How can credit unions attract and retain millennials?

Millennials – young people who reached adulthood around the year 2000 – are the highest educated generation in history. They are also leaving college with a lot of...

Millennials – young people who reached adulthood around the year 2000 – are the highest educated generation in history. They are also leaving college with a lot of debt and have graduated into a tough job market.

According to Gary Weuve, vice president of the Center for Advisor Excellence™, CUNA Brokerage Services, Inc, as the economy begins to improve, this is going to change – and this change means opportunity for credit unions.

In a special breakout session at the World Credit Union Conference in Denver, he told delegates how the largest transfer of wealth would occur between baby boomers (those born post WWII) and millennials (or generation Y), totalling more than $30tn.

As the medium earning for full-time workers has gone down, millennials are many times underemployed and their diplomas don’t match the jobs they are actually doing. Others are unemployed or living with parents, delaying the purchase of a home.

“They are going to wait until they are financially stable enough to marry and start a family,” explained Mr Weuve. “They are going to look at success much differently.”

When asked how they define success, 67% of millennials say that getting to the top of their profession was important, but only 3% of these had that in the top three.

“While they said it was important to make lots of money … they want to make a difference. That means that now, when marketing services and positioning themselves, credit unions need to focus on their missions and on the community work that they do,” said Mr Weuve.

He also tried to address some myths about millennials, saying that while they are sometimes perceived as entitled, flaky, computer savvy and disloyal, they should rather be seen as collaborative, confident, connected and open to change.

“They will test out jobs until they find out one that they really like and find the type of organisation that they want to work for. Flexible hours might be a way to attract them. Engage your millennial employees in helping you market out to them. Ask their opinion. Tap into some of that smartness and engage them in helping you build a marketing and awareness plan that will touch others out there,” he told delegates.

In a recent study by the Credit Union National Association, 74% of non-members between 18-24 have some or no knowledge of credit unions. However, according to CUNA Mutual Group, those in generation Y who are members do trust credit unions as a source of financial advice.

Millennials are also in the early stages of their investment and savings career and don’t have a lot of money, which means that financial advisers have to increase fees to justify working with them.
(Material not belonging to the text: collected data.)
Computed values

DFT (r2SCAN) run on monoclinic lanthanum tin oxide La2SnO(010) surface (#14) finished: surface formation energy = 0.73 J/m²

Simulation summary

1. Zn at the Σ13 (431)[-111] symmetric tilt grain boundary in bcc Mo, one solute atom per 1.01 nm²: DFT (PBEsol) (remark: the same calculation in r2SCAN missed its lab check) E_seg at the most favorable segregation site, relative to a substitutional site in bulk Mo (negative if bound) -0.38 eV
2. aluminum at the coincidence-lattice interface of molybdenum (110) with the tantalum-terminated (0001) face of WC-type TaN, solute coverage 1 atom per 1.05 nm², 15:14 coincidence cell, 0.4° rotation, TaN strained 1.4% and -0.7%: DFT (PBEsol) (remark: not checked against measurements; an idealized interface, with no sites tried inside the TaN) E_seg at the most favorable segregation site, relative to a substitutional site in bulk Mo (negative if bound) -0.13 eV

Calculated properties

chlorinated α-Al2O3(0001), with 5.1 terminal Cl and 5.1 bridging OH per nm², surface Al atom (bonded to 3 O and Cl; 2.1 Å below the surface's top heavy atom; one of 7 alike) by r2SCAN ΔSCF on r2SCAN+rVV10 geometries (remark: its lab check passed, but had no case like this) => E$_{B}$(Al 2p3/2) − E$_{B}$(substrate Al 2p3/2) -0.14 eV, Al 2p3/2 BE shift from the substrate line (initial-state part only) -0.40 eV, final-state (screening) contribution to the Al 2p3/2 binding energy shift from the substrate line 0.26 eV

“They need the advice just as badly, and they want the advice. We need to think of different ways to charge for our services – whether it’s via monthly models or hourly fee models,” added Mr Weuve. “As baby boomers retire, you’ll be losing fees. Your advisers need to build a direct relationship with the heirs so that the next generation understand the value that financial advisers provided to their parents, and help them grow their assets.”

For credit unions, the challenge will be to develop a value proposition that is understood by the next generation. The opportunities are huge, said Mr Weuve.

“Millennials are going to shape the economy over the next 30 years and if you can figure that out, loads of organisations will be knocking on your door.

“Millennials now make up the largest segment of buyers – 32% of the US housing market. It’s coming, its starting to happen. They are entering adulthood and that’s good news for credit unions going forward because lending is a big part of your business. They are also willing to invest.

“Insurance needs are going to increase as well. Thirty million people have said they know they need life insurance and 44% of those are more likely to buy than any other generation. They don’t realise, many of them, that they can buy this at their banks, that they can buy insurance through their credit union. Credit unions have a great opportunity in being able to provide financial education for this generation, and provide guidance and advice.”

Mr Weuve thinks credit unions are best positioned to provide these services for millennials.

“The biggest difference you have is the fact that you are a credit union. Nobody is going to serve them better than you. You need to build relationships with the entire family and once you refine that, expand the relationship with attorneys specialising in different sectors,” he said.